ACTION ITEM:
Using the passage on Brazil's economy, answer these short questions.
(a) Under which former president were the economic reforms of the 1990s begun?
(b) Which two sporting events hosted by Rio de Janeiro are said to symbolize Brazil's entry onto the world's stage?
(c) In what year did Adam Smith publish The Wealth of Nations?

EXTRACT TO READ:
---

The economic reforms that were begun in the 1990s under Brazil’s former president, Fernando Henrique Cardoso, have made all the difference to its economy. By embracing the opportunities of global capitalism, and moving away from the statist model once so popular in Latin America, Brazil is liberating its citizens from poverty and securing a path to global power and influence. Just as the 2008 Beijing Olympics symbolised China’s advent as a global economic power, Rio de Janeiro’s hosting of the FIFA World Cup next year and the Summer Olympics in 2016 symbolises Brazil’s entry onto the world’s stage.
Although the rise of the BRIC nations—Brazil, Russia, India and China—was famously analysed by Goldman Sachs’s Jim O’Neill in 2001, the complex reasons for Brazil’s growth have often been buried under Wall Street marketing pamphlets about emerging markets. But to understand Brazil’s rise we need to know a little more about economic growth than we did in 1776, when Adam Smith published The Wealth of Nations. Smith posed the question of why some nations are richer than others. His insightful answer was that wealthier nations had a more developed division of labour and bigger markets to sell their products.

---

THE DATA:
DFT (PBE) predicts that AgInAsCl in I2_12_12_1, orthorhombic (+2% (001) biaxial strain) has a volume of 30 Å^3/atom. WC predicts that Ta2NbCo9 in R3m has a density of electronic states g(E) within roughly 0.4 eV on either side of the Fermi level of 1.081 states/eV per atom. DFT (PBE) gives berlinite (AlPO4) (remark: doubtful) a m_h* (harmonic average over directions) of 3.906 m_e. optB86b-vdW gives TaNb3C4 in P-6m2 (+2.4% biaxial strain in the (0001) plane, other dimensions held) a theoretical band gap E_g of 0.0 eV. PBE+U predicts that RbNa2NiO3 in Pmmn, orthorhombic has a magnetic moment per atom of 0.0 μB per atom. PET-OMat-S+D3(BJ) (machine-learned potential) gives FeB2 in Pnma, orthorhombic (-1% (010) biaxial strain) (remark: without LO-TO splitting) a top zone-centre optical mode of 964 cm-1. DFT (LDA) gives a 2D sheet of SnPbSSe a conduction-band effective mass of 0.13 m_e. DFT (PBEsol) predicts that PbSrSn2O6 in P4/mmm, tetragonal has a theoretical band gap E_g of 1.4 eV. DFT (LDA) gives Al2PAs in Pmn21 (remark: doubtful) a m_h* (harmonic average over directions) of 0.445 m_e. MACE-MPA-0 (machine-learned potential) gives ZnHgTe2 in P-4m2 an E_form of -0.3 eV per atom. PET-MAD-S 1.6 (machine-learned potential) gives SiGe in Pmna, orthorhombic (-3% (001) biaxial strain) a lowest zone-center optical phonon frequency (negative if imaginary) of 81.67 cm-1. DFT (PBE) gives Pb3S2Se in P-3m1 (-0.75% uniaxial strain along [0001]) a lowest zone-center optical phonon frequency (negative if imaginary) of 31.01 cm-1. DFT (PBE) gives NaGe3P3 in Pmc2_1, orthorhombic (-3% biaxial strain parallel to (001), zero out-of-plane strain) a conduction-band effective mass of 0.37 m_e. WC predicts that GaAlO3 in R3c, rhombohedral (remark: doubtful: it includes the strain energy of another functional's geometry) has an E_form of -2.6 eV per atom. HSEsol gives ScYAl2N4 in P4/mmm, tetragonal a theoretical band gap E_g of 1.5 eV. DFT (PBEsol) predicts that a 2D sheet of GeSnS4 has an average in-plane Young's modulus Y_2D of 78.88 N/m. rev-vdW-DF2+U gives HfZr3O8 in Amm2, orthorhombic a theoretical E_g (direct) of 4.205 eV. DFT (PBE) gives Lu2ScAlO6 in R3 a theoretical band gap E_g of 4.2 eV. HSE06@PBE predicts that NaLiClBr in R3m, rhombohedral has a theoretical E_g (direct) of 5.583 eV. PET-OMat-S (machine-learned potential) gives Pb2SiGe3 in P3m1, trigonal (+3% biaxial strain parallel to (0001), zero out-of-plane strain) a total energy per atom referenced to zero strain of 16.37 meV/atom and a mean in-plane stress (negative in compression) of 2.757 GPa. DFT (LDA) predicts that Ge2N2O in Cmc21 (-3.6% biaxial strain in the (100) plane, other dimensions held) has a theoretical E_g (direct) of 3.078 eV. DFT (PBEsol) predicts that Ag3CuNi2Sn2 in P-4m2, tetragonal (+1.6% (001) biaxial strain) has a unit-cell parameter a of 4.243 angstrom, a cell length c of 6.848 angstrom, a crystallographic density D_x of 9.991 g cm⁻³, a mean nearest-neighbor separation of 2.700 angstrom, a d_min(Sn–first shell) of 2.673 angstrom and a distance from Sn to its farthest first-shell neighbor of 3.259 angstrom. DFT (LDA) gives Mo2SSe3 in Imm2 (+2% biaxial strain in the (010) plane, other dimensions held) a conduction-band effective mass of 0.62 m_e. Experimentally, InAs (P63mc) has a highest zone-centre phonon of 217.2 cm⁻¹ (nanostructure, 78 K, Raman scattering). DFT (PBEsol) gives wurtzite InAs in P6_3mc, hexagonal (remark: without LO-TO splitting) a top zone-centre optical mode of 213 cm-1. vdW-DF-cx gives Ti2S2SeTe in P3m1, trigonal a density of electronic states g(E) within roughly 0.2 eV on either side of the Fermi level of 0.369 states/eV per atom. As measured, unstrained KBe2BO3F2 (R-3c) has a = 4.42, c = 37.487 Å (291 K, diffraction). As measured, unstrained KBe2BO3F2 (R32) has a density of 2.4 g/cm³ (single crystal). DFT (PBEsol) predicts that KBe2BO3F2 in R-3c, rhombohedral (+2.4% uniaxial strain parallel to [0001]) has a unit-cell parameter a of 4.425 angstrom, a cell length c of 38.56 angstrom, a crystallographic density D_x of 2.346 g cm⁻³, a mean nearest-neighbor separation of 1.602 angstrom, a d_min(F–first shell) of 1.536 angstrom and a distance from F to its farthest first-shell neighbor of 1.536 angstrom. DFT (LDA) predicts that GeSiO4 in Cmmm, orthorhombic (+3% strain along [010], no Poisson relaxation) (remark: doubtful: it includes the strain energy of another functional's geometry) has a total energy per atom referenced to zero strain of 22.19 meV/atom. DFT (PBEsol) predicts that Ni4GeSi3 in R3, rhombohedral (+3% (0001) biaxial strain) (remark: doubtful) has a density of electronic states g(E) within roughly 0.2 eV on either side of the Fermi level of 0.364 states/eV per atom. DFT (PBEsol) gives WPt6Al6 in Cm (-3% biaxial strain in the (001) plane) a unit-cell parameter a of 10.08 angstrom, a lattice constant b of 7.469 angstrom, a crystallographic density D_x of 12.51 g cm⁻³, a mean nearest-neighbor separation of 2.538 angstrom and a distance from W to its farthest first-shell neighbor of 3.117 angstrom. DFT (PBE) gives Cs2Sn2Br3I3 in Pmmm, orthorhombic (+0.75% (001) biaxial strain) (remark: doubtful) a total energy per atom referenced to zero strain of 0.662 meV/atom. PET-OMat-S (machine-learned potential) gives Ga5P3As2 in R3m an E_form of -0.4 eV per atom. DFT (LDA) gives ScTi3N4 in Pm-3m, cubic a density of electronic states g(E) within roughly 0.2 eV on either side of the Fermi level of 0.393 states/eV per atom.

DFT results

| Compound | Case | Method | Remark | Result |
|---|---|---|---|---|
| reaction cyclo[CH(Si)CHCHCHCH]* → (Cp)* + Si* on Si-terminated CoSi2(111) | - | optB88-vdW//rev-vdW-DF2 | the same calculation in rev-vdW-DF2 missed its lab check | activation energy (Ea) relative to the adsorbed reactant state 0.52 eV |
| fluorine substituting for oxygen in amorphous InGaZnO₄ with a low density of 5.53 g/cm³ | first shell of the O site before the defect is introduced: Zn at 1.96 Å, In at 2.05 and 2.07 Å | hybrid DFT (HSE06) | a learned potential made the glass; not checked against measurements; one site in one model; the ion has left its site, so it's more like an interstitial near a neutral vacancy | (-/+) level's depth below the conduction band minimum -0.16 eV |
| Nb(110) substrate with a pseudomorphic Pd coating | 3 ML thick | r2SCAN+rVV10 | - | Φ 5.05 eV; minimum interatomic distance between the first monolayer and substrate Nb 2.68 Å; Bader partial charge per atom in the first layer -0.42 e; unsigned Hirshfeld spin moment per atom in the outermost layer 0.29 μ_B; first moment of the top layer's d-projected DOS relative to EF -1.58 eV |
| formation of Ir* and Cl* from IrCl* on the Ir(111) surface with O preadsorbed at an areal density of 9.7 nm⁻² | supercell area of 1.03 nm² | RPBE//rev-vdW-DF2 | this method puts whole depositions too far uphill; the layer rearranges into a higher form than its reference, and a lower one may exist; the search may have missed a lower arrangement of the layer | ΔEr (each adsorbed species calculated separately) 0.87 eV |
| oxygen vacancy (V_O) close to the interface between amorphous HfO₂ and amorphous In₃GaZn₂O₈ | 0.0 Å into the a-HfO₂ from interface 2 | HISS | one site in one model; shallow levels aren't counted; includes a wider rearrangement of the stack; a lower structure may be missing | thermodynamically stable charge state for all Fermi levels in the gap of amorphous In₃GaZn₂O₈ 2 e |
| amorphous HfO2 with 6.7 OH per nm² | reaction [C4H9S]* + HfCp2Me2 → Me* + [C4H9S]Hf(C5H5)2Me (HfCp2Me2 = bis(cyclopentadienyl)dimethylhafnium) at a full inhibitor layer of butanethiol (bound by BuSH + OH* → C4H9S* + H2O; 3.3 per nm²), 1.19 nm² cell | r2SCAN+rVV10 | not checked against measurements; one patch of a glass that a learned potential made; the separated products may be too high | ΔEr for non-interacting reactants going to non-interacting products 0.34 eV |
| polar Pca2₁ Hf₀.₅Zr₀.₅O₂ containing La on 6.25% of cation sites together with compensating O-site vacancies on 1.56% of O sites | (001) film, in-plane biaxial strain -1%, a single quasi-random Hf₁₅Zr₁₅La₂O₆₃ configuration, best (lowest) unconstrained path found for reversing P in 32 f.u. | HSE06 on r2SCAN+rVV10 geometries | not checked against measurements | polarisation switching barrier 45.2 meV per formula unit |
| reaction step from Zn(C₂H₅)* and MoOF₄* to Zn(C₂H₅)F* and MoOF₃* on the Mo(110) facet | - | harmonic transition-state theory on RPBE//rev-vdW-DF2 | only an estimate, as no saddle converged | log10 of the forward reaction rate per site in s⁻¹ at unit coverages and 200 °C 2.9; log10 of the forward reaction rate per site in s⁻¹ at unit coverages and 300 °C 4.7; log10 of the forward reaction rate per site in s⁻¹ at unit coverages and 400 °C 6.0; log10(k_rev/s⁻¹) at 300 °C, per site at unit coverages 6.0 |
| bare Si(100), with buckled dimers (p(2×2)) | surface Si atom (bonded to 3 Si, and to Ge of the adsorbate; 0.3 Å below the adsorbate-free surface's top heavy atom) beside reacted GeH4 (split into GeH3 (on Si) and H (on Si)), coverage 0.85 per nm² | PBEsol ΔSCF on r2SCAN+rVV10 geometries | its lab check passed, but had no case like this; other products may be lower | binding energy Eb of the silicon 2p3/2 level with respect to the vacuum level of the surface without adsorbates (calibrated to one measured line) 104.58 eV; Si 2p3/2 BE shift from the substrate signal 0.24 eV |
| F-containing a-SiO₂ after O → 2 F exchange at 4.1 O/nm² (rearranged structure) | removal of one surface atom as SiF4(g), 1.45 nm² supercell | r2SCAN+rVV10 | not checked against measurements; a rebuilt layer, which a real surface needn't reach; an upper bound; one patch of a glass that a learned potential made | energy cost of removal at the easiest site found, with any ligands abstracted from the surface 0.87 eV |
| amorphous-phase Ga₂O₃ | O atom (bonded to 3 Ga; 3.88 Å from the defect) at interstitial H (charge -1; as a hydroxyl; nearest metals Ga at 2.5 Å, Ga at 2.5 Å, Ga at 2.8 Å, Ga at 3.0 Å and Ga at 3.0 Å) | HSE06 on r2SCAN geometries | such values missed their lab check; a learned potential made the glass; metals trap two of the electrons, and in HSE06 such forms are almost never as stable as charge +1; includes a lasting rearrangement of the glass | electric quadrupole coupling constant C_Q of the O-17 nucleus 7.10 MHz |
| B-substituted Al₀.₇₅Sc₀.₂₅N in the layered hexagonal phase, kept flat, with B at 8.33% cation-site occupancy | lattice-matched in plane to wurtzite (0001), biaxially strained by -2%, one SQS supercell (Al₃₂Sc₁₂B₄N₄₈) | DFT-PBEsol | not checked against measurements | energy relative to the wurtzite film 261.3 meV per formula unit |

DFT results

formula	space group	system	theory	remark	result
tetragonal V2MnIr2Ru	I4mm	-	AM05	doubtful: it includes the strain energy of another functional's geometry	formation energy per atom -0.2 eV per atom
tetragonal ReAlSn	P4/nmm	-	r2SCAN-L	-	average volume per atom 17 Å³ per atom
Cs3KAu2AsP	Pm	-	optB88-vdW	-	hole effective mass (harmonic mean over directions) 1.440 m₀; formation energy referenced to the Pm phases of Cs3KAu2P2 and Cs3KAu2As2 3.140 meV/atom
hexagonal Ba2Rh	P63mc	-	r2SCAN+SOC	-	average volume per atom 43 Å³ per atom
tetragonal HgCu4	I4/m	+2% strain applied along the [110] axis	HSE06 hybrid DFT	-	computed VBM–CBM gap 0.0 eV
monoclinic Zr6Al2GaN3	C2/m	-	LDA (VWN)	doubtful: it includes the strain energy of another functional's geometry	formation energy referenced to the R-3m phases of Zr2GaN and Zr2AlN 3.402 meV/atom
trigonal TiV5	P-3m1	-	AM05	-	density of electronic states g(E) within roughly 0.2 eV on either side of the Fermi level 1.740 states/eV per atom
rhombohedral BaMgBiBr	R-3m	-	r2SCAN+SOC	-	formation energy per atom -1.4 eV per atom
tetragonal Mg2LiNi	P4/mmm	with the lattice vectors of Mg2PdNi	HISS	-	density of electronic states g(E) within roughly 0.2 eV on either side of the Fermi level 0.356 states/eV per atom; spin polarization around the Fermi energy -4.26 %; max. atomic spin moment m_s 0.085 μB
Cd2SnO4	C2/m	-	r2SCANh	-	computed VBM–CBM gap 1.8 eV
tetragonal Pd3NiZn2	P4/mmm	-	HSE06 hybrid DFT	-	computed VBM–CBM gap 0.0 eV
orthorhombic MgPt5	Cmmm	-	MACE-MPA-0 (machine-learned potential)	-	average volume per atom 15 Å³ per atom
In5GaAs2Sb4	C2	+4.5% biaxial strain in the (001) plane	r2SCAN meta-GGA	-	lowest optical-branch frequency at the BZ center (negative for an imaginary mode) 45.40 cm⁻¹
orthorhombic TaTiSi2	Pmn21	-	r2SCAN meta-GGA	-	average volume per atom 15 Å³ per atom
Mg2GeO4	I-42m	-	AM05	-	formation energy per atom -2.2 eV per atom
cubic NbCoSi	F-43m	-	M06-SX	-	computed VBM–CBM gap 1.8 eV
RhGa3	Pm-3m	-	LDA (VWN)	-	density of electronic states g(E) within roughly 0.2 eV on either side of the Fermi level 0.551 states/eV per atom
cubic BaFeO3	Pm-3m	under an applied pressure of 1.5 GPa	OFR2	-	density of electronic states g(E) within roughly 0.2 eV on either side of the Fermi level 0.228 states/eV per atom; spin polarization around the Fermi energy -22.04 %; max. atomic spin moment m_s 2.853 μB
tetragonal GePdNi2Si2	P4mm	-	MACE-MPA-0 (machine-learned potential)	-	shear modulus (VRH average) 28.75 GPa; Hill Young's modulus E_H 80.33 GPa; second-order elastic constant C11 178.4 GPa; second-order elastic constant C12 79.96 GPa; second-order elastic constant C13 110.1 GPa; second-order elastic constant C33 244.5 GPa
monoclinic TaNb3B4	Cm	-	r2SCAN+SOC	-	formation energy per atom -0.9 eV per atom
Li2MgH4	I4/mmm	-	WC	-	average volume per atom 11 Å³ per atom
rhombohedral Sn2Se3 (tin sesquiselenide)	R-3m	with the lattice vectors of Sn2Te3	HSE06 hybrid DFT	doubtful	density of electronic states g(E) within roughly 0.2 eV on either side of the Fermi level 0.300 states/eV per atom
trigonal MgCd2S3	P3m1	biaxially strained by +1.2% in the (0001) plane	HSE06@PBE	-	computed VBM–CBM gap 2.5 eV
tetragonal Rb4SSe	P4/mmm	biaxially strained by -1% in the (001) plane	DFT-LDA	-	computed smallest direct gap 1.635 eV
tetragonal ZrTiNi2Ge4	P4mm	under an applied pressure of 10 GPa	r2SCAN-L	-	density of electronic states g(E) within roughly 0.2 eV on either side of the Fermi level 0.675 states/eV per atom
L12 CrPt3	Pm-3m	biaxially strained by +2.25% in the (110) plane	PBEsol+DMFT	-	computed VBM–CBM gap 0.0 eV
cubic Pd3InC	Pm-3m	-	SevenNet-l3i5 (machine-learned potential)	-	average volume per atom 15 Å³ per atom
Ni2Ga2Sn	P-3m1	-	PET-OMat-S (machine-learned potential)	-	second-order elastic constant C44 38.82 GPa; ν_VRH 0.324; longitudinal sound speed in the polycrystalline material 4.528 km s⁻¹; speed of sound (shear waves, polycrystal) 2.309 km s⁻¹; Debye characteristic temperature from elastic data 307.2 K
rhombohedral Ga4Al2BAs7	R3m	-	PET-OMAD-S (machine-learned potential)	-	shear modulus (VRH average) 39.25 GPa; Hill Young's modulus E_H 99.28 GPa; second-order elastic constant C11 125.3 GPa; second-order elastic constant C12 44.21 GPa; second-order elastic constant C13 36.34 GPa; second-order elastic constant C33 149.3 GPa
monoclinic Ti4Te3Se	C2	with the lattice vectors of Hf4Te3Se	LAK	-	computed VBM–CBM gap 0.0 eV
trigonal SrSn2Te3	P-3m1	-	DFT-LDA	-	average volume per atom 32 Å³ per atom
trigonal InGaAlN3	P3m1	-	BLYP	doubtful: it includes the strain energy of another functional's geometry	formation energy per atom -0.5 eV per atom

---

ANSWER FOR THIS EXERCISE:
(a) Fernando Henrique Cardoso
(b) The FIFA World Cup and the Summer Olympics
(c) 1776